The data matrix where columns correspond to variables and
rows to observations.
centers
Number of clusters or initial values for cluster
centers.
iter.max
Maximum number of iterations.
verbose
If TRUE, make some output during learning.
dist
Must be one of the following: If "euclidean", the
mean square error, if "manhattan", the mean absolute error is
computed. Abbreviations are also accepted.
method
If "cmeans", then we have the c-means fuzzy
clustering method, if "ufcl" we have the on-line update.
Abbreviations are also accepted.
m
A number greater than 1 giving the degree of fuzzification.
rate.par
A number between 0 and 1 giving the parameter of the
learning rate for the on-line variant. The default corresponds to
0.3.
weights
a numeric vector with non-negative case weights.
Recycled to the number of observations in x if necessary.
control
a list of control parameters. See Details.
Details
The data given by x is clustered by generalized versions of the
fuzzy c-means algorithm, which use either a fixed-point or an
on-line heuristic for minimizing the objective function
∑_i ∑_j w_i u_{ij}^m d_{ij},
where w_i is the weight of observation i, u_{ij} is
the membership of observation i in cluster j, and
d_{ij} is the distance (dissimilarity) between observation
i and center j. The dissimilarities used are the sums of
squares ("euclidean") or absolute values ("manhattan")

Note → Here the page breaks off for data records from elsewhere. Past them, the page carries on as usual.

Computed values

When a neutral vacant indium site in YInGeS4 (P21) (28-atom cell) is calculated with HSE06, the theoretical largest energy gap near the Fermi level is 1.880 eV and the theoretical HOMO-LUMO energy gap ΔE_HL is 0.000 eV.
When a neutral H interstitial in Mg3MoO6 (R-3) (40-atom cell) is calculated with HSE06, the theoretical largest energy gap near the Fermi level is 2.563 eV, the theoretical HOMO-LUMO energy gap ΔE_HL is 1.476 eV and the total magnetic moment per cell is 1 μ_B.
When SrBi2O6 (P-31m) is calculated with LDA+U, the theoretical largest energy gap near the Fermi level is 1.273 eV and the theoretical HOMO-LUMO energy gap ΔE_HL is 1.273 eV. In the lab, it shows a band gap of 1.93 eV (PbSb2O6 type).
We ran HSE06 on a neutral vacant nickel site in Li3SbNi2O6 (C2/m) (36-atom cell) (remark: doubtful) and found that its theoretical largest energy gap near the Fermi level is 1.200 eV.
When indium on the magnesium site (4-fold site) in Mg3BN3 (magnesium boronitride) (P4/mmm) (1 in 24) is calculated with HSE06, the theoretical largest energy gap near the Fermi level is 1.045 eV and the theoretical HOMO-LUMO energy gap ΔE_HL is 0.000 eV.
When a neutral hydrogen interstitial in ordered AlAs0.5Sb0.5 (Pmm2) (48-atom cell) is calculated with HSE06, the theoretical largest energy gap near the Fermi level is 0.868 eV and the theoretical HOMO-LUMO energy gap ΔE_HL is 0.000 eV.
We ran r2SCAN+rVV10 on chromium on the cobalt site in Cu2CoSiO5 (C2/m) (1 in 4) and found that its theoretical largest energy gap near the Fermi level is 0.374 eV and its theoretical HOMO-LUMO energy gap ΔE_HL is 0.000 eV.
When AgAlGeSe4 (I-4) is calculated with PBEsol, the theoretical largest energy gap near the Fermi level is 1.332 eV and the theoretical HOMO-LUMO energy gap ΔE_HL is 1.332 eV. Measurements on AgAlGeSe4 (phase not stated) find a band gap of 2.02 eV.
When zinc on the aluminum site in ScAlTa2O8 (P2/m) (1 in 4) is calculated with r2SCAN, the theoretical largest energy gap near the Fermi level is 2.885 eV and the theoretical HOMO-LUMO energy gap ΔE_HL is 0.000 eV.
We ran DD-r2SCANH on titanium on the lanthanum site in NaLa2FeO6 (R-3) (1 in 6) (remark: doubtful) and found that its theoretical largest energy gap near the Fermi level is 1.741 eV.
When silicon on the antimony site in NaBeSb (P63/mmc) (1 in 8) is calculated with HSE06, the theoretical largest energy gap near the Fermi level is 1.296 eV and the theoretical HOMO-LUMO energy gap ΔE_HL is 0.000 eV.
We ran HSE06+D3(BJ) on Ga5Al3Se5S3 (P3m1) and found that its theoretical largest energy gap near the Fermi level is 1.739 eV and its theoretical HOMO-LUMO energy gap ΔE_HL is 1.739 eV.
When antimony on the indium site (site 1 of 2) in cubic diindium trioxide (1 in 16) is calculated with mBJ, the theoretical largest energy gap near the Fermi level is 1.937 eV and the theoretical HOMO-LUMO energy gap ΔE_HL is 1.398 eV. Experiment gives undoped In2O3 (Ia-3) a band gap of 2.8 eV (indirect).
When a neutral vacant germanium site in Cs2Hg3Ge2S8 (P-1) (30-atom cell) is calculated with evGW@r2SCAN, the theoretical largest energy gap near the Fermi level is 3.162 eV and the theoretical HOMO-LUMO energy gap ΔE_HL is 3.162 eV.
We ran HSE06 on V substituting for Ag in Ag2CdGeS4 (Pmn21) (1 in 8) (remark: doubtful: the moment doesn't fit the electron count, so bands are partly filled on this k-mesh) and found that its theoretical largest energy gap near the Fermi level is 0.501 eV, its theoretical HOMO-LUMO energy gap ΔE_HL is 0.000 eV, its total magnetic moment per cell is 3.75 μ_B and its highest spin magnetic moment among all atomic sites is 2.670 μ_B. Measurements on undoped Ag2CdGeS4 (orthorhombic, Pna2_1, Pna21) find a band gap of 2.32 eV.
When lead on the aluminum site in AlSb (aluminium antimonide) (1 in 27) is calculated with HSE06 (remark: doubtful: the k-mesh, or the interpolation on it, may be too coarse), the theoretical largest energy gap near the Fermi level is 0.400 eV, the total magnetic moment per cell is 1 μ_B and the highest spin magnetic moment among all atomic sites is 0.112 μ_B. Measurements on undoped AlSb (F-43m) find a band gap of 1.6 eV.
We ran HSE03 on tellurium on the iodine site (site 1 of 4) in NaCa2TlI6 (Amm2) (1 in 18) and found that its theoretical largest energy gap near the Fermi level is 2.714 eV, its theoretical HOMO-LUMO energy gap ΔE_HL is 0.863 eV, its total magnetic moment per cell is 1 μ_B and its highest spin magnetic moment among all atomic sites is 0.453 μ_B.
We ran r2SCAN+rVV10 on boron on a lattice site (site 7 of 9) in Si (elemental silicon) (P21/m) (1 in 36) and found that its theoretical largest energy gap near the Fermi level is 0.948 eV and its theoretical HOMO-LUMO energy gap ΔE_HL is 0.000 eV. In experiments on undoped Si (phase not stated), the band gap is 1.17 eV (near 0 K).
When a neutral vacant germanium site in a sheet of AlGeTe3 (40-atom cell) is calculated with PBEsol (remark: doubtful: the moment doesn't fit the electron count, so bands are partly filled on this k-mesh), the theoretical largest energy gap near the Fermi level is 0.740 eV and the theoretical HOMO-LUMO energy gap ΔE_HL is 0.000 eV.
We ran HSE06 on S substituting for P in In2Al2PAs3 (P-4m2) (1 in 4) and found that its theoretical largest energy gap near the Fermi level is 1.373 eV and its theoretical HOMO-LUMO energy gap ΔE_HL is 0.000 eV.
When gallium on the zinc site in ZnTe (zinc telluride) (P6422) (1 in 12) is calculated with r2SCAN, the theoretical largest energy gap near the Fermi level is 0.419 eV and the theoretical HOMO-LUMO energy gap ΔE_HL is 0.000 eV. Experimentally, undoped ZnTe (cubic, F-43m) has a band gap of 2.26 eV (300 K).
When cadmium on the zinc site in RbZnInAs2 (C2/m) (1 in 6) is calculated with DD-r2SCANH, the theoretical largest energy gap near the Fermi level is 1.260 eV and the theoretical HOMO-LUMO energy gap ΔE_HL is 1.260 eV.
We ran HSE06 on Bi substituting for Te (site 2 of 2) in Ba4SeTe3 (Pmmm) (1 in 12) and found that its theoretical largest energy gap near the Fermi level is 0.961 eV, its total magnetic moment per cell is 1 μ_B and its highest spin magnetic moment among all atomic sites is 0.345 μ_B.
When Zn3Ta2O8 (C2/c) is calculated with DD-r2SCANH, the theoretical largest energy gap near the Fermi level is 6.255 eV and the theoretical HOMO-LUMO energy gap ΔE_HL is 6.255 eV. When it is measured, the band gap is 4.5 eV (powder, UV-Vis diffuse reflectance).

of the element-wise differences.
If centers is a matrix, its rows are taken as the initial cluster
centers. If centers is an integer, centers rows of
x are randomly chosen as initial values.
The algorithm stops when the maximum number of iterations (given by
iter.max) is reached, or when the algorithm is unable to reduce
the current value val of the objective function by
reltol * (abs(val) * reltol) at a step. The relative
convergence tolerance reltol can be specified as the
reltol component of the list of control parameters, and
defaults to sqrt(.Machine$double.eps).
If verbose is TRUE, each iteration displays its number
and the value of the objective function.
If method is "cmeans", then we have the c-means
fuzzy clustering method, see for example Bezdek (1981). If
"ufcl", we have the On-line Update (Unsupervised Fuzzy
Competitive Learning) method due to Chung and Lee (1992), see also Pal
et al (1996). This method works by performing an update directly
after each input signal (i.e., for each single observation).
The parameters m defines the degree of fuzzification. It is
defined for real values greater than 1 and the bigger it is the more
fuzzy the membership values of the clustered data points are.
Value
An object of class "fclust" which is a list with components:
centers
the final cluster centers.
size
the number of data points in each cluster of the closest
hard clustering.
cluster
a vector of integers containing the indices of the
clusters where the data points are assigned to for the closest hard
clustering, as obtained by assigning points to the (first) class with
maximal membership.
iter
the number of iterations performed.
membership
a matrix with the membership values of the data points
to the clusters.
withinerror
the value of the objective function.
call
the call used to create the object.
Author(s)
Evgenia Dimitriadou and Kurt Hornik
References
J. C. Bezdek (1981).
Pattern recognition with fuzzy objective function algorithms.
New York: Plenum.
Fu Lai Chung and Tong Lee (1992).
Fuzzy competitive learning.
Neural Networks, 7(3), 539–551.
Nikhil R. Pal, James C. Bezdek, and Richard J. Hathaway (1996).
Sequential competitive learning and the fuzzy c-means clustering
algorithms.
Neural Networks, 9(5), 787–796.
Examples
# a 2-dimensional example
x<-rbind(matrix(rnorm(100,sd=0.3),ncol=2),
matrix(rnorm(100,mean=1,sd=0.3),ncol=2))
cl<-cmeans(x,2,20,verbose=TRUE,method="cmeans",m=2)
print(cl)
# a 3-dimensional example
x<-rbind(matrix(rnorm(150,sd=0.3),ncol=3),
matrix(rnorm(150,mean=1,sd=0.3),ncol=3),
matrix(rnorm(150,mean=2,sd=0.3),ncol=3))
cl<-cmeans(x,6,20,verbose=TRUE,method="cmeans")
print(cl)